Anong mapapala nila dun? (What benefit would they get from it?) Oh, so much, actually. New Zealand is home to a highly valued crowd of professional Filipinos (13,000 at least while some estimates place them at more than 16,000). Bridging the language barrier between locals and the Filipino foreigners would certainly make their working relationship more friendly, efficient and productive. Indeed it would make New Zealand a little bit more like home for Filipinos, making them a less foreign to their employers. By mastering their language we derived so much from New Zealanders aside from financial rewards; they must figure it’s high time they derive as much from us.
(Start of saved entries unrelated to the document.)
DFT results

With MACE-MPA-0 (machine-learned potential), we obtain for W₃N in P6₃22, #182 an enthalpy of formation of -0.03 eV/atom. With DFT-r2SCAN, we obtain for MgAl₂Se₄ in P4̄2m, #111 an enthalpy of formation of -1.15 eV/atom.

DFT results

MVS gives CN2OS2 (space group P212121) (at 2 GPa) a theoretical bandgap energy of 2.45 eV.

HSE06 predicts that Ga2 Mg1 Se3 Te1 (space group P1, #1) (+0.75% uniaxial deformation along [010]) has a theoretical bandgap energy of 2.57 eV.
harmonic transition-state theory on rev-vdW-DF2 run on the reaction Al(CH3CH(CH2)CH3)2(acac)* → Al(CH3CH(CH2)CH3)2* + acac* on Al/Ir-terminated IrAl(110), acac: acetylacetonate (remark: this method missed its lab check on barriers; an earlier saddle may be higher; no saddle, and the path may rise further) finished: log10 of the forward rate constant in s⁻¹ (200 °C) = 8.7, log10 of the forward rate constant in s⁻¹ (300 °C) = 9.4, log10 of the forward rate constant in s⁻¹ (400 °C) = 9.9, log10 of the backward rate constant in s⁻¹ (300 °C, per site at unit coverages) = 9.1, log10 of the reaction probability per collision from the gas (300 °C) = 0.0
ωB97M-V//ωB97X-D3(BJ) run on gas-phase dissociative electron attachment e⁻ + GeMeBr → GeBr⁻ + CH3 (remark: not checked against measurements) finished: thermochemical threshold energy at 0 K = 1.36 eV
rev-vdW-DF2//r2SCAN+rVV10 run on amorphous Si₃N₄ with 4.3×10¹⁴ cm⁻² NH₂ and 4.3×10¹⁴ cm⁻² NH, reaction N-H* + HfCl4 → N-HfCl3* + HCl at a full inhibitor layer of dichlorodimethylsilane (bound by SiMe2Cl2 + H* → SiC2H6Cl* + HCl; 2.6 per nm²), less one molecule per cell,, 1.16 nm² cell (remark: not checked against measurements; its edge-sharing tetrahedra may be unusually reactive; one patch of a glass that a learned potential made; the slab has a lower form) finished: reaction energy (from the separated reactants to the separated products) = 0.12 eV
LDA run on an antiparallel bilayer of HfSe2 midway between AbC AcB and AbC BaC stacking, sites lettered from the bottom, anions in capitals, doped by two symmetric gates, carriers at 300 K, atoms held fixed (remark: not checked against measurements) finished: electronic free energy relative to AbC AcB stacking with 3×10¹³ holes per cm² = 12.09 meV per unit cell, electronic free energy relative to AbC AcB stacking with 1×10¹³ holes per cm² = 12.29 meV per unit cell, electronic free energy relative to AbC AcB stacking with 0.3×10¹³ holes per cm² = 12.28 meV per unit cell, electronic free energy relative to AbC AcB stacking with no carriers = 12.29 meV per unit cell, electronic free energy relative to AbC AcB stacking with 0.3×10¹³ electrons per cm² = 12.35 meV per unit cell, electronic free energy relative to AbC AcB stacking with 1×10¹³ electrons per cm² = 12.39 meV per unit cell
ωB97M(2)//PBE0-D3(BJ) run on gas-phase reaction SnCl3(NHiPr) → SnCl3(NH2) + propene (remark: not checked against measurements) finished: activation enthalpy at 298 K (one step) = 293.9 kJ/mol
rev-vdW-DF2 run on CHNH₂* dissociation to CHNH* + H* at the (111) surface of iridium finished: N-H distance in the transition state (breaking bond) = 1.46 Å, magnitude of the transition state's imaginary frequency (rigid slab) = 1430 cm-1, net Bader charge on the adsorbate in the transition state = -0.17 e, zero-point correction to the forward barrier = -0.24 eV
r2SCAN run on wurtzite AlN with Li on 12.5% of the cation sites and P on 12.5% of the cation sites, stress-free, one quasi-random Al36Li6P6N48 cell, single domain (remark: not checked against measurements) finished: piezoelectric constant e33 = 1.44 C/m², piezoelectric constant e31 = -0.56 C/m², piezoelectric constant e15 = -0.31 C/m², piezoelectric constant e31,f of a clamped film = -1.08 C/m²
PBE0-D3(BJ)//ωB97X-D3(BJ) run on dissociative electron ionisation of an isolated PdO₂ molecule into PdO⁺, atomic oxygen and 2 outgoing electrons (remark: not checked against measurements; a ground state's spin is unsure) finished: thermochemical threshold energy at 0 K = 11.47 eV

Computed values

formula; space group; functional; remark; E_mix (ref. RuSn8 and RuPb8, both P-62m) [meV/atom]
RuSn3Pb5; Amm2; r2SCAN meta-GGA; doubtful: the cell and its end members may not have kept one structure; 8.559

DFT results

r2SCAN+rVV10 gives Gd₂O₂Br [I4/mmm, No. 139] a highest magnetic moment on any atom of 6.94 μ_B, a net magnetization of 0.00 T and an energy advantage of parallel spin alignment over the best alternative arrangement of -14.2 meV per magnetic atom.
r2SCAN predicts that LiCoH₃ [Pm3̄m, No. 221] has a Bader charge on H of -0.44 e.
r2SCAN gives Cs₂NaCo(CN)₆ [Fm3̄m, No. 225] a ΔE_f of -0.24 eV atom⁻¹.
r2SCAN+rVV10 predicts that Hf₄ZrSn₂Sb₂ [Cmcm, No. 63] has a total magnetic moment per atom of 0.00 μB per atom.
r2SCAN+U gives Ba₃Ni₃O₈ [P3̄m1, No. 164] (remark: the magnetic order is undecided) a total magnetic moment per atom of 0.43 μB per atom.
r2SCAN predicts that Gd₃GaO₆ [Cmc2₁, No. 36] has a total magnetic moment per atom of 0.00 μB per atom.
r2SCAN gives U₃P₂S [P3̄m1, No. 164] a total magnetic moment per atom of 1.35 μB per atom.
PBEsol gives KMgNbOF₅ [P4mm, No. 99] a W (frontier d band) of 2.03 eV, a t_max (frontier d bands) of 0.251 eV, a number of dimensions spanned by the strong hopping paths of 2 and a frontier d-level spread of 0.00 eV.
r2SCAN predicts that Ca2Al3O6 [I-43m] has a ΔE_f of -3.16 eV atom⁻¹.
PBE gives YHgF3 [Pm-3m] a computed E_gap of 3.39 eV.
LDA gives Na₆Si₂O₇ [P1, No. 1] a volume of 12.2 Å³ per atom.
rev-vdW-DF2 gives Pb3BiO4F [P4mm] a crystallographic density D_x of 8.44 g/cm3 and an energy relative to the most stable decomposition products of 36 meV/atom.
r2SCAN+U fit to orders, Monte Carlo predicts that LiMnFe₄O₈ [C2/m, No. 12] (transition: Curie) has a Curie temperature from exchange parameters fitted to energies of magnetic configurations of 735 K.
r2SCAN gives the (110) surface of D022 TiAl3 [I4/mmm] an E_surf of 1.88 J/m^2.
derived from a Pourbaix diagram (r2SCAN+U, with tabulated energies of ions and oxides) gives Ni₃TeO₆ [R3, No. 146] a largest thermodynamic driving force for aqueous decomposition at pH 14 over the 0.6 to 1.5 V potential window, normalized per Ni atom of 0.31 eV.
PBE gives MnScTaO₅ [Cmc2₁, No. 36] a volume of 13.3 Å³ per atom.
PBE predicts that hexagonal CoNiP [P6̄2m, No. 189] has a total magnetic moment per atom of 0.00 μB per atom.
r2SCAN predicts that Cs₂Pd₃ZrF₁₂ [R3̄m, No. 166] has a volume of 18.9 Å³ per atom.
an optimally tuned hybrid with spin-orbit coupling predicts that Ba₃ZnON₂ [P4/mmm, No. 123] has a computed E_gap of 1.29 eV.
r2SCAN predicts that CaLu₂Ag₂S₅ [R3m, No. 160] has a volume of 22.6 Å³ per atom.
r2SCAN predicts that Sr2PCl [I41/amd] has a total magnetic moment per atom of 0.00 μB per atom.
r2SCAN+rVV10 predicts that TbHTe [P6̄m2, No. 187] (remark: 4f levels left out) has a computed smallest valence-to-conduction band separation at the same k-point of 1.91 eV.
r2SCAN gives Be₂BO₂(BO₃) [Ima2, No. 46] an electronic contribution to the dielectric constant from r2SCAN of 2.70.
r2SCAN gives LiFeMoO4Cl [P21/m] a highest magnetic moment on any atom of 3.32 μ_B, a net magnetization of 0.00 T and an energy advantage of parallel spin alignment over the best alternative arrangement of -37 meV per magnetic atom.
r2SCAN+rVV10 gives NaOH [Pnma, No. 62] a computed E_gap of 4.45 eV.
r2SCAN gives Cd₅(BO₃)₃F [Cm, No. 8] a computed smallest valence-to-conduction band separation at the same k-point of 2.33 eV.
HSE06 predicts that 2H-LiNbS2 [P63/mmc] has a computed smallest valence-to-conduction band separation at the same k-point of 1.95 eV.
r2SCAN predicts that CuFeF₆ [P312, No. 149] has a volume of 11.1 Å³ per atom.
r2SCAN+U gives Y2MnFeO6 [P21/c] a crystallographic density D_x of 5.64 g/cm3.
r2SCAN predicts that CaWMoO₇ [P1, No. 1] has a volume of 13.2 Å³ per atom.
PBE gives PbSi₂O₅ [Pmn2₁, No. 31] a total magnetic moment per atom of 0.00 μB per atom.
r2SCAN+rVV10 predicts that Ga₂SnGe₂Te₃ [R3m, No. 160] has a volume of 29.8 Å³ per atom.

The same, however, can be said of studying any language be it as prestigious as English or French or as obscure as any of the world’s minority languages. For as they say, the biggest gap between peoples is not distance but culture: and language is the bridge that connects that gap. In this light, maybe it’s high time too that Philippine educators begin teaching studes in Metro Manila some of the regional languages. That way they’ll derive as much cultural learning as their peers from the countryside who just moved in. Additionally it would enrich the national language further and faster, making it more facilitative of nation building in these globalized times.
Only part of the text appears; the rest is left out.